Ancient Nuclear Warfare
- Sunday, April 5, 2009, 7:10
- Articles, Planet X
- 2,092 views
- Add a comment
Are the Indian remains of Mohenjo Daro and Harappa, their sudden abandonment and the apparent discovery of an ancient site with a layer of radioactive ash the best available evidence for the possibility that our ancient ancestors possessed a highly advanced technology – which might have included atomic warfare?
Did an ancient advanced – if not extra-terrestrial – civilisation exist on Earth? The question is very intriguing and despite the academic ridicule that has been bestowed on the likes of Erich von Däniken and Zecharia Sitchin, the idea has caught the world’s imagination, with the help of Hollywood and shows such as Stargate SG-1.
But apart from a battle for our hearts, there is also a battle for our minds: is there evidence that ET visited and lived here, millennia ago?
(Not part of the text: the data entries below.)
Calculated properties

compound; case; functional; remark; result
Si; nitrogen at an interstitial site neighboring oxygen at an interstitial site, q = -1, point group Cs; PBEsol at r2SCAN's lattice; -; "average O–Si bond length (2 bonds of the defect O, 64-site supercell, single k-point) 1.661 Å; average N–Si bond length (3 bonds of the defect N, 64-site supercell, single k-point) 1.745 Å"
4H-SiC; boron-on-carbon substitution neighboring an oxygen-on-carbon substitution, 4H host, C1-symmetric defect of net charge -1; RPBE at r2SCAN's lattice; -; "interatomic distance d_O–Si from the defect O, averaged over 2 adjacent Si atoms 1.683 Å; interatomic distance d_B–Si from the defect B, averaged over 4 adjacent Si atoms 1.952 Å"
beta-Si3N4; oxygen at an interstitial site neighboring oxygen at an interstitial site, C1 geometry, q = -2; r2SCAN; the defect has a further local mode, which wasn't calculated; "average distance to 2 neighbouring Si atoms from the defect O whose closest Si is further away 1.665 Å; shortest O–Si bond length at the defect 1.607 Å; nitrogen–nitrogen bond distance in the defect centre 1.447 Å; total spin moment m_spin 0 Bohr magnetons"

First-principles data

When a RuO2(110)/BaTiO3(001)/RuO2(110) capacitor (P4mm film, O-terminated electrodes) under short-circuit conditions (11 cation planes thick, ending in TiO2, rutile RuO2 strained to fit the film, abrupt single-domain model) is calculated with r2SCAN+rVV10 (remark: not checked against measurements), the mid-film out-of-plane polarization as a fraction of the bulk value is 57 %.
DFT results

- orthorhombic ordered GaP₀.₄As₀.₄Sb₀.₂ (space group #44), lattice parameters set to Al₅P₂As₂Sb values: r2SCAN meta-GGA average distance from each atom to its closest neighbor 2.448 Å, average Ga-site bond length (4 nearest neighbors) 2.467 Å
- tetragonal CaIrPtSi₂ (space group #119): MACE-MPA-0 (machine-learned potential) shear modulus (VRH average) 42.24 GPa, Young's modulus (Voigt–Reuss–Hill average) 112.6 GPa, elastic constant C11 181.8 GPa, elastic constant C12 56.47 GPa, elastic constant C13 87.38 GPa, elastic constant C33 188.8 GPa
- hexagonal LiSr₂AgSb₂ (space group #187): MACE-MPA-0 (machine-learned potential) B0 38 GPa
- hexagonal HfNbN₂ (space group #187), 1:1 superlattice: rVV10 average DOS within approximately ±0.4 eV of the Fermi level 0.375 states/eV per atom
- trigonal BaCoSiO₆ (space group #149): DFT-LDA (remark: not the ground state; doubtful) V/N 12.4 A^3/atom
- Zr2CuGe (space group P4/mmm), on the lattice of Ti2CuGe: r²SCAN+SOC theoretical band gap Eg 0.00 eV
- monoclinic ordered HfGe₀.₅Si₀.₅O₄ (space group #12): BEEF-vdW average electron effective mass 0.40 m₀
- trigonal CrCdAlF₆ (space group #149), lattice parameters set to CrCdInF₆ values: HSE06 hybrid DFT theoretical band gap Eg 4.14 eV
- hexagonal CoB (space group #187): PBEsol+SOC average DOS within approximately ±0.2 eV of the Fermi level 0.425 states/eV per atom, Fermi velocity averaged over the Fermi surface 2.218 10⁵ m/s
- WGe2 (space group I4/mmm), +0.5% uniaxial strain along [110]: DFT (PBEsol) (remark: without LO-TO splitting) highest optical phonon frequency at Γ 269 cm⁻¹
- hexagonal Ca₂SrBr₆ (space group #189): DFT (PBEsol) average electron effective mass 0.50 m₀
- orthorhombic Si₃C (space group #44), biaxial ε∥ = -4.5%, (001) plane: CHGNet 0.3.0 (machine-learned potential) strain energy Es 29.30 meV per atom, direction-averaged in-plane stress σip (positive for tension) -7.680 GPa
- tetragonal KMg₄Sb₃ (space group #123): MGGAC average electron effective mass 0.40 m₀
- rhombohedral LaYPS (space group #160): r2SCAN meta-GGA bulk resistivity × MFP, basal plane 18.08 10⁻¹⁶ Ω m², c-axis resistivity–mean free path product 17.29 10⁻¹⁶ Ω m²
- monoclinic Rb₂PdCd₂Cl₈ (space group #12): r2SCAN meta-GGA (remark: doubtful) average electron effective mass 3.75 m₀
- rhombohedral MnRu₂Al (space group #166): PBEsol+DMFT long-time d-shell moment in the paramagnet (maximum over sites) 2.712 μ_B, largest instantaneous d-shell moment m_inst 3.070 μ_B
Computed values

At the PBEsol level, As4Co4SeTe3 in No. 146 (remark: doubtful: two programs disagree under PBEsol) shows a CBM effective mass of 0.52 m_e.
At the r²SCAN level, β-Al2O5Ti (-1.2% (001) biaxial strain) shows a CBM effective mass of 2.42 m_e.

Crystal; Symmetry; Case; Theory; Result
tetragonal CeBi2O4Se; P4/mmm, No. 123; -; r2SCAN+rVV10; atomic volume 16.5 Å³/atom
Cd2GeSiP4; I-4; temperature: 600, bands: hse06, carriers: holes, doping: 19; AMSET without the carriers' screening of phonons (r2SCAN's bands fitted to HSE06's, without spin-orbit coupling); "μ_p at 600 K from AMSET 57 cm²/(V s); AMSET hole mobility along the second-best axis at 600 K 51 cm²/(V s); POP share of the total hole scattering rate at 600 K (pure crystal) 93 %; intrinsic hole–polar-phonon scattering rate at 600 K 51.5 per ps; hole mobility at p = 10¹⁹ cm⁻³ and 600 K (AMSET) 39 cm²/(V s); σ (p = 10¹⁹ cm⁻³, 600 K, AMSET) 62 S/cm"
tetragonal YCo2B2C; I4/mmm, No. 139; (110)-oriented surface, NSP calculation; DFT (PBEsol); γ_surf 2.18 J/m^2
orthorhombic PaSc2Fe intermetallic; Cmcm, No. 63; -; r2SCAN meta-GGA; "calculated density 7.38 g cm⁻³; ΔE vs. competing phases 56 meV/atom; E_coh 4.79 eV atom⁻¹; DOS at the Fermi level 1.07 per eV per atom"
tetragonal Cr8Rh intermetallic; I4/mmm, No. 139; (301)-oriented surface; r2SCAN meta-GGA; γ_surf 2.42 J/m^2
SbI3Br2Cl6; P-1; -; optB86b-vdW; atomic volume 32.6 Å³/atom
hexagonal LiTaO2 (lithium tantalum oxide); P63/mmc, No. 194; -; HSE06 hybrid DFT; computed direct band gap 2.71 eV
orthorhombic Ca3Zn intermetallic; Cmcm, No. 63; (041)-oriented surface; r2SCAN meta-GGA; γ_surf 0.53 J/m^2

Calculations on CH₃C(O)CHC(CH₂)O(ads) on Al-terminated CuAl₂(001), θ phase with r2SCAN+rVV10//rev-vdW-DF2 (remark: the same calculation in rev-vdW-DF2 missed its lab check) yield a formation energy E_f with respect to gaseous CH₄, H₂O and H₂ of 3.18 eV.
Calculations on adsorbed CH₃CH(CH₃)CH₂C(CH₃)CH₃ on Ru(101̄5) with r2SCAN+rVV10//rev-vdW-DF2 (remark: the same calculation in rev-vdW-DF2 missed its lab check) yield a formation energy ΔEf with respect to gaseous CH₄ and H₂ of 3.31 eV.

Formula; Space group; Method; Volume [Å³/atom]; expt.
manganese nickel silicide (Mn2Ni3Si3); P63/mcm; r2SCAN; 12.9; -
sodium lithium gold oxide (Na4LiAu3O4); Pmn21; r2SCANh; 16.4; -
rubidium tin arsenide (Rb2SnAs2); Ibam; HSE06; 37.1; volume = 36.15 Å³/atom (diffraction)
palladium molybdenum oxide (PdMoO4); C2/c; r2SCAN; 13.3; -
lithium nickel oxide (LiNi4O5); C2/m; r2SCAN+U; 8.9; -
H2 Na1 O4 P1; Fdd2; r2SCAN+rVV10; 9.6; H2 Na1 O4 P1 (P21/c): volume = 10.36 Å³/atom (30 K, diffraction)
Cs5Cu4O9; Imm2; r2SCAN; 23.9; -
F2 O1 Ti1; P-6m2; r2SCAN; 15.1; -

Calculated properties

| Compound | Space group | Functional | Average volume per atom [Å³/atom] | measured |
|---|---|---|---|---|
| Al2VO4 | Imma | r²SCAN+U | 10 | - |
| calcium magnesium telluride CaMg4Te5 | P6_3/mmc, No. 194 | r²SCAN+rVV10 | 27 | - |
| ReCoCu2AuGe | C2/m, No. 12 | DFT-r2SCAN | 14 | - |
| Zn11Fe2O14 | P2/m | r²SCAN+U | 12 | - |
| Sc4CS4 | C2/m, No. 12 | DFT-r2SCAN | 18 | - |
| VAsO4F | Pmmn | r²SCAN+U+rVV10 | 13 | - |
| copper tungsten oxide CuWO3 | P2/c, No. 13 | DFT-r2SCAN | 13 | - |
| Pt2O3 | P-1 | DFT-r2SCAN | 12 | - |
| WFeSi2 | P21 | DFT-r2SCAN | 13 | - |
| MgMnScO4 | Cm | r²SCAN+U | 11 | - |
| AlTiSe3 | Pnma | r²SCAN+rVV10 | 24 | - |
| TiTa3C | Pm | DFT-PBEsol | 15 | - |
| strontium gallium oxide SrGaO | C2/m, No. 12 | DFT-r2SCAN | 20 | - |
| Y2ScZrO5N | P21 | DFT-r2SCAN | 13 | - |
| Ag2ZnSiS4 | Pc | DFT-r2SCAN | 21 | - |
| silver magnesium indium telluride AgMg2InTe4 | I-4, No. 82 | r²SCAN+rVV10 | 33 | - |
| bismuth cobalt gallium oxide BiCoGaO6 | P4_2nm, No. 102 | r²SCAN+U+rVV10 | 11 | - |
| niobium vanadium sulfide NbVS3 | P321, No. 150 | r²SCAN+rVV10 | 17 | - |
| La2Cu2O5 | Pbam | r²SCAN+U | 13 | - |
| molybdenum digermanide (MoGe2) | Fddd, No. 70 | DFT-r2SCAN | 15 | MoGe2 (Pnma): volume 15.65 Å³/atom (diffraction) |
| cobalt hafnium sulfide CoHfS3 | P-3m1, No. 164 | r²SCAN+rVV10 | 21 | - |
| sodium barium bismuth oxide NaBa2BiO | P4/mmm, No. 123 | r²SCAN+rVV10 | 29 | - |
| La2FeRhTe6 | P-1 | r²SCAN+rVV10 | 28 | - |
| sodium chromium nitride NaCr4N4 | I4/m, No. 87 | DFT-r2SCAN | 10 | - |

At the MS-B86bl level, a Ta-for-Nb substitution in NbW2Mo (space group Fm-3m, #225) (with 25% tantalum) shows a density of states within about 0.4 eV of the Fermi energy of 0.432 states/eV per atom.
According to optB88-vdW, ordered RbTe0.5Se0.5S2 (space group P1, #1) has an enthalpy of formation of -0.66 eV per atom.
At the OFR2 level, a neutral C vacancy (site 1 of 3) in Hf4TaC5 (space group R-3m, #166) (calculated in a cell of 30 atoms) shows a density of states within about 0.4 eV of the Fermi energy of 0.223 states/eV per atom.
According to PET-OMat-S (machine-learned potential), Ni substituting for Zn (site 1 of 3) in Sr2Pt3Zn4In (space group C222) (1 in 12) has a substitutional energy of 1.01 eV.
According to HSE06+D3(BJ), an Ir-for-Cu substitution in CuC2N3 (space group Cmcm, #63) (with 16.7% iridium) has a theoretical energy separation between the highest filled and lowest empty states of 1.031 eV, a net μ_spin per cell of 2 μB and a maximum site-projected spin moment of 0.983 μB.
At the vdW-DF-cx level, GeHfO3 (space group R3m) shows a theoretical widest DOS gap near the Fermi level EF of 3.592 eV and a theoretical energy separation between the highest filled and lowest empty states of 3.592 eV.
According to BEEF-vdW, Sc4Rh2CoPd (space group C2/m, #12) has a density of states within about 0.4 eV of the Fermi energy of 0.604 states/eV per atom.
At the DFT-r2SCAN level, a (010)-oriented film of Hf5TaC6 (approximately 15 Å thick, {110} in cubic notation, with boron replacing the outermost carbon) shows a work function of 4.22 eV.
Within r2SCAN meta-GGA, Au$_8$Zn$_2$Al [C2/m] (-2% isotropic strain within the (100) plane) is found to have a cell volume per atom of 16.7 Å³ per atom. Within PBEsol+DMFT, Fe$_2$Pd$_3$Ni$_3$ [Pmmm] (-3% isotropic strain within the (001) plane) is found to have a calculated band gap E$_g$ of 0.00 eV. Ba$_3$Sb$_2$P$_4$ [C2/c] was studied in SevenNet-0 (machine-learned potential) (remark: doubtful: it relaxed to a cell whose proportions differ from the given one's by over 8%), where its cell volume per atom equals 31.1 Å³ per atom. Within DFT (PBEsol), wurtzite-kesterite Cu$_2$ZnSiS$_4$ (-1% uniaxial deformation along [100]) is found to have a conduction-band effective mass of 0.21 m0. In$_5$BP$_4$Sb$_2$ [Cm] was studied in DFT (PBEsol), where its cell volume per atom equals 25.2 Å³ per atom. Within N12, In3GaN3Sb [P3m1] (+1% uniaxial strain along [0001]) is found to have a density of states within about 0.2 eV of the Fermi energy of 0.205 states/eV per atom. Within GFN1-xTB (tight binding), 2H-WSe$_2$ [P6$_3$/mmc] ([11-20], [1-100] shear strain component = +3.38%) is found to have a hole effective mass (harmonic mean over directions) of 0.770 m0, a ΔE vs. the undeformed cell of 5.322 meV atom⁻¹ and a shear stress of 2.671 GPa. Experimentally, WSe2 (monolayer, P63/mmc) has a hole mass of 0.45 m_e (monolayer, temperature dependence of Shubnikov-de Haas oscillation amplitude). NbSe$_2$ [P4$_2$/mnm] was studied in r2SCAN meta-GGA, where its density of states within about 0.2 eV of the Fermi energy equals 0.548 states/eV per atom. Ag$_2$CdGeS$_4$ [Pmn2$_1$] was studied in r2SCAN meta-GGA, where its cell volume per atom equals 23.0 Å³ per atom. GaLuO$_3$ [R3m] was studied in rev-vdW-DF2, where its calculated smallest valence-to-conduction band gap at the same k-point equals 1.202 eV. Cu2HgSiSeS2Te [Cm] (+2% uniaxial strain along [001]) was studied in SevenNet-l3i5 (machine-learned potential), where its ΔE vs. the undeformed cell equals 1.280 meV atom⁻¹ and its σ$_{uniaxial}$ (tensile > 0) equals 0.927 GPa. Within PET-OMat-S (machine-learned potential), Ti$_7$Ga$_2$O$_6$ [C2/m] (remark: without LO-TO splitting) is found to have a maximum zone-center phonon frequency (no LO-TO splitting) of 621 1/cm. Within DFT-LDA, Mo2GeSe6 [C2/m] is found to have a density of states within about 0.2 eV of the Fermi energy of 0.289 states/eV per atom. ordered Hf$_{0.25}$Zr$_{0.75}$Co [Pmmm] was studied in SCAN (remark: doubtful: it includes the strain energy of another functional's geometry), where its formation enthalpy equals -0.45 eV per atom. Within r2SCAN+D3(BJ), Ti$_3$S$_4$Te$_2$ [P-3m1] is found to have a formation enthalpy of -1.33 eV per atom. Within DFT (PBEsol), Cs$_2$SI$_2$Br$_4$ [I4/mmm] is found to have a formation enthalpy of -0.99 eV per atom.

Many possible scenarios and theories have been put forward, from statements that Atlantis was a high tech civilisation, leaving us an as yet undiscovered Hall of Records and the pyramid complex at Gizeh, to the possibility that the Nazca lines might be a prehistoric airport.
In 2007, the latter was voted as one of the Fortean Wonders of the World. Nazca’s popularity is almost singularly due to Erich von Däniken, whose approach in his quest for serious consideration of the “ET question” has been to point out various anomalies, resulting in a pool of evidence that is then queried as to whether together, this could – should – be seen as evidence of either an alien or a highly technologically advanced civilisation.
What his approach has revealed, is that science in the 1960s thought it had all the answers, but largely had to perform much additional research. Today, this has meant that some of the sites, such as Nazca, have received a more proper scientific study.
In a larger context, von Däniken’s “body of evidence” has also enabled easier acceptance of sites such as Caral, which truly have made the “New World” as “Old” – if not older – revealing many parallels between the two continents. To some extent, von Däniken has fought “their battle”, eased the scientific acceptance of Caral and like.
It is therefore clear that von Däniken has had an impact on archaeology, but, equally, since first airing the question whether or not we have alien ancestors, the answer has remained a negative: there is, four decades later, no hard evidence ET landed on Earth.
Another popular ancient astronaut author is Zecharia Sitchin, who, in origin, decided to focus on a more specific area, the Sumerian civilisation, and analysed every detail of its myths and history, claiming the devil was in the detail: that hidden inside these myths, when properly translated and explained, was clear evidence of an alien component of this civilisation, which he then set out to write down in a series of books, The Earth Chronicles, beginning with The Twelfth Planet in 1976.